• **Passage shown**
Recipe: Build and Run NAMD on Intel® Xeon® Processors on Single Node

Published: 02/04/2020, Last Updated: 02/04/2020

For cluster run, please refer to the recipe: Build and Run NAMD on Intel® Xeon® Processors on a Cluster

Purpose

This recipe describes a step-by-step process of how to get, build, and run NAMD, Scalable Molecular Dynamic, code on Intel® Xeon® processors for better performance.

Introduction

NAMD is a parallel molecular dynamics code designed for high-performance simulation of large biomolecule systems. Based on Charm++ parallel objects, NAMD scales to hundreds of cores for typical simulations and beyond 500,000 cores for the largest simulations. NAMD uses the popular molecular graphics program VMD for simulation setup and trajectory analysis, but is also file-compatible with AMBER, CHARMM, and X-PLOR.

NAMD is distributed free of charge with source code. You can build NAMD yourself or download binaries for a wide variety of platforms. Find the details below of how to build on Intel® Xeon® processors and learn more about NAMD.

Building and Running NAMD on Intel® Xeon® Processor E5-2697 v4 (BDW), Intel® Xeon® Scalable Gold 6148 Processor (SKX), or Intel® Xeon® Platinum 8260L Processor (CLX)

Download the Codes

  1. Download the latest “Source Code” of NAMD
  2. Download Charm++ 6.8.2version

       a. You can get Charm++ from the NAMD “Source Code” of the “Version Nightly Build”
       b.Or download it separately from Charmplusplus

  3. Download fftw3 version

       a. Version 3.3.7 is used is this run

  4. Download TLC for NAMD version 2.13 or later
  5. Download apao and stvm workloads

Build the Binaries

Note Use –xCORE-AVX512 for SKX or CLX, and –xCORE-AVX2 for BDW

  1. Set environment for compilation:
    $ CC=icc; CXX=icpc; F90=ifort; F77=ifort
    $ export CC CXX F90 F77
    $ source /opt/intel/compiler/<version>/compilervars.sh intel64
  2. Build fftw3:
    $ cd <fftw_root_path>
    $ ./configure --prefix=<fftw_install_path> --enable-single --disable-fortran CC=icc
    $ make CFLAGS="-O3 -xCORE-AVX512 -fp-model fast=2 -no-prec-div -qoverride-limits" clean install
    
  3. Build TLC:
    $ cd $TCL_SRC/unix
    $ ./configure --disable-shared --prefix=<tcl_install_dir>
    $ make clean install
    
  4. Build multicore version of Charm++:
    $ cd <charm_root_path>
    $ base_charm_opts="-O3 -ip -g -xCORE-AVX512"

• **Work instruction**
From the NAMD recipe above, list every variable named in the "export" command, each with the value it is set to under "Set environment for compilation".

• **Recorded information**
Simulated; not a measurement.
{"formula": "GaRhCl6", "space_group": "C2", "property": "spin–orbit splittings at the band edges", "method": {"name": "r²SCAN with spin–orbit coupling", "program": "dft", "known_error": "In our tests on 11 semiconductors with no atom heavier than tellurium, r²SCAN's split-off energies were typically 5% under the measured ones (in Carrier and Wei, arXiv:cond-mat/0403409), while its gaps are usually too narrow, and its spin splittings have had only one test against measurement (Sakano et al., arXiv:1205.3005)."}, "notes": ["The bands, and so the gap, were made self-consistent with spin–orbit coupling, with no atom moved.", "Coordinates of k are in the reciprocal axes of the conventional cell.", "The remaining notes are on the crystal's structure and ground state.", "In our tests on compounds of Rh, Ir, Pd, Pt or Au with oxygen or a halogen, the gap in r²SCAN+rVV10 was typically 30 to 50% narrower than HSE06's, which may itself be too wide."], "structure": {"cell": {"a": 5.997, "b": 10.375, "c": 6.054, "beta": 108.54}, "sites": [["Ga", "2a", 0, 0, 0], ["Rh", "2a", 0, 0.3333, 0], ["Cl", "4c", 0.2208, 0.1686, 0.2332], ["Cl", "4c", 0.247, 0.4897, 0.2311], ["Cl", "4c", 0.2531, 0.8419, 0.2307]], "relaxed_in": "r²SCAN+rVV10", "starting_structure": "a guess, made by putting other elements into another crystal's structure, and relaxing or resizing it with learned potentials"}, "values": {"r²SCAN_gap_without_the_coupling_eV": 2.17, "r²SCAN_gap_with_the_coupling_eV": 2.17, "valence_top_at": "zone-boundary point k = (0, 1, 0)", "conduction_bottom_at": "near k = (0.03, 0.84, 0.48)", "valence_spin_splitting_meV": 0, "valence_spin_splitting_coefficient_α_eV_Å": "under 0.05", "conduction_spin_splitting_meV": 3, "conduction_spin_splitting_coefficient_α_eV_Å": "under 0.05"}, "ground_state": {"method": "r²SCAN+rVV10", "program": "dft", "energy_above_hull_meV_per_atom": 0, "magnetic_order": "none"}, "notes_on_the_results": {"notes": ["Without the coupling, neither edge is a threefold level that lies clear of the other bands, so no split-off energy is given.", "Spins at the valence edge: the band's two branches lie within 1 meV of each other. Near the zone-boundary point k = (0, 1, 0) they have no splitting that is linear in k, or one with a coefficient under 0.05 eV Å. The fit gives about 0.035, which is too small to be resolved here.", "Spins at the conduction edge: the band's two branches lie 2.6 meV apart. The edge lies 0.102 Å⁻¹ from the zone-boundary point k = (0, 1, 0.5), where time reversal makes them meet, and 1.7 meV lower than the band there. Near that point they have no splitting that is linear in k, or one with a coefficient under 0.05 eV Å. The fit gives about 0.020, which is too small to be resolved here."]}, "run_times": {"this_property": ["r²SCAN single point, 2 runs (8 atoms): 11 s (60 k-points) and 15 s (240 k-points) on 4 vCPUs (Intel Xeon).", "r²SCAN single point with band energies, 2 runs (8 atoms, 60 k-points): 19 s (bands at 42 k-points) and 31 s (bands at 115 k-points) on 4 vCPUs (Intel Xeon).", "r²SCAN+SOC single point with band energies (8 atoms, 60 k-points, with a search for the band edges over many further k-points): 13 s on 16 vCPUs (AMD EPYC).", "Together these used 8.5 vCPU-minutes."]}}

• **Result of this task**
- CC: icc
- CXX: icpc
- F90: ifort
- F77: ifort